Sunday, March 29, 2009

There is Clean Coal!

This last semester a got a chance to work here on the UT campus as a lab technician for the Rochelle group, which is researching ways to sequester flue gas from coal fired power plants. The primary technology being studied uses organic amines in an absorber/stripper system to absorb the CO2 out of power plant flue gas. The separated CO2 can then be compressed with traditional compressor equipment and sequestered into the ground. The basic technology was developed in the late 1920’s to absorb CO2 out of natural gas and oil refinery streams. The technology has been significantly improved since its inception to allow for higher energy efficiency, decreased corrosion of plant materials, and decreased degradation of the amine solvent. Some major focus areas of Dr. Rochelle’s research included studying inhibitors that prevent the amines form degrading in the presence of oxygen and studying chemical kinetics for proper equipment sizing.

If this clean coal technology was implemented two major capital intensive projects would need to be implemented. First, coal power plants would need to install these systems on their flue gas process streams. Second, additional power plants would need to be constructed to account for energy used in the absorption/stripping process.

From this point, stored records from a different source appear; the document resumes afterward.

Estimated by a model fitted to DFT

With ML-estimated HSE06, we obtain for C on O's site next to Mn on Hf's site in baddeleyite-type HfO2 (remark: shallow levels aren't counted) a E(+5/+4) − E_VBM of 1.84 eV.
Neither calculated nor measured, every value below is a machine-learned model's estimate of what the named method would find. Some random noise has been added.

Surrogate hybrid DFT (HSE06) binding energy E$_{b}$ for neutral defects (energy cost of separating the pair) for Ge$_\text{Al}$–S$_\text{As}$ in AlAs: 0.0 eV.
Within surrogate hybrid DFT (HSE06), the E_b (> 0 is attractive) for neutral defects for Co on B's site next to S on N's site in h-BN (P63/mmc) comes to about 3.6 eV.
Density functional theory with surrogate hybrid DFT (HSE06) puts the pairing energy for neutral defects (energy released on pairing) for Au on Ge's site next to interstitial Li in diamond-cubic Ge (Fd-3m) at 0.9 eV.
Using surrogate DFT (r2SCAN), we find that the interface segregation energy for an interstitial F atom at the boundary between Si (100) and a film of Os (remark: an idealized interface) is about -1.1 eV.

The rule of thumb used by the group calculated that an 800 MW coal fired power plant would lose about 1/3 of its power output using this technology due to energy consumption (The 800 MW plant is would now be a 533 MW plant). According to the EIA energy review the United States generates about 1.8 Trillion KW-hr of electricity from coal. If this technology was implemented today about 0.6 trillion KW-hr of new power would need to be produced to offset the loss. If we decided to replace this loss with 800 MW coal plants we would have to build 750,000 new power plants (0.6 x 10^12 KW-hr/800,000 KW-hr).

By these numbers I wish I was a power plant construction contractor right about now!

More information about the Rochelle group can be found at


Jeff Otto said...

In the debate about the nation’s energy future, there is no argument that at some cost carbon dioxide, sulfur dioxide, particulate matter, and mercury can be removed from flue gas produced at a coal-fired power plant. The real question is at what cost? Chemically separating, or sequestering the gaseous pollutants has a high economic cost. You mention in your post the parasitic load that a scrubber system has on the output of a coal-fired power plant. You cite that this reduces the top-line revenue of the power plant by 1/3, this is not considering the tens or hundreds of millions of dollars it takes to install the scrubber. It is when the negative externalities of air pollution are considered that coal starts to look less economic. What we as a society need to decide is how much we value the quality of our air, and the insurance price we are willing to pay for mitigating the unknown consequences of adding excessive greenhouse gases to our atmosphere.

Faiz said...

The Carbon Capture and Storage Technology, on the face of it seems a promising and easy technique to separate CO2 from flue gases and store it beneath the ground or down under the ocean floor but it is actually a much complicated technology to apply it in practice. Although there are lot of developments in this field, researchers are still trying to find a suitable way to apply it. It seems like a combination of multi faceted problems.
Cost is one of them. Capturing and compressing CO2 requires much energy and would increase the fuel needs of a coal-fired plant with CCS by 25%-40%. These and other system costs are estimated to increase the cost of energy from a new power plant with CCS by 21-91%[1].

As Jeff mentioned, it would cost billions of dollars just for those scrubbers to get installed to separate out CO2 from a mixture of other gases. Apart from the problems related to cost, there are hurdles related to the transport of CO2 to the geological site where it is stored. CO2 will be transported through pipelines. The existing pipelines which are being used for CO2 enhanced oil recovery can be used for this but the Federal classification of CO2 as both a commodity (by the Bureau of Land Management) and as a pollutant (by the Environmental Protection Agency) could potentially create an immediate conflict which may need to be addressed not only for the sake of future CCS implementation, but also to ensure consistency of future CCS with CO2 pipeline operations today.[2]

Geological storage location is also big barrier for the implication of CCS. CO2 captured will be stored in deep saline aquifers or other geological formations but less is known about the geology of such aquifers. To keep the cost of storage acceptable the geophysical exploration may be limited, resulting in larger uncertainty about the aquifer structure. Another idea of storage is to inject CO2 into oceans where it mixes with alkaline sea water and dissolves. There are complications in this type of storage too.

Even if we find out solutions for the above mentioned problems many researchers says that it will take at least 15- 20 years to completely implement this technology into practice. If the emission of CO2 is actually leading to Global Warming (God knows this is true, especially after reading articles which propound the idea that global warming is a myth or not well understood), we need to find some immediate solution along with research and development in CCS technology.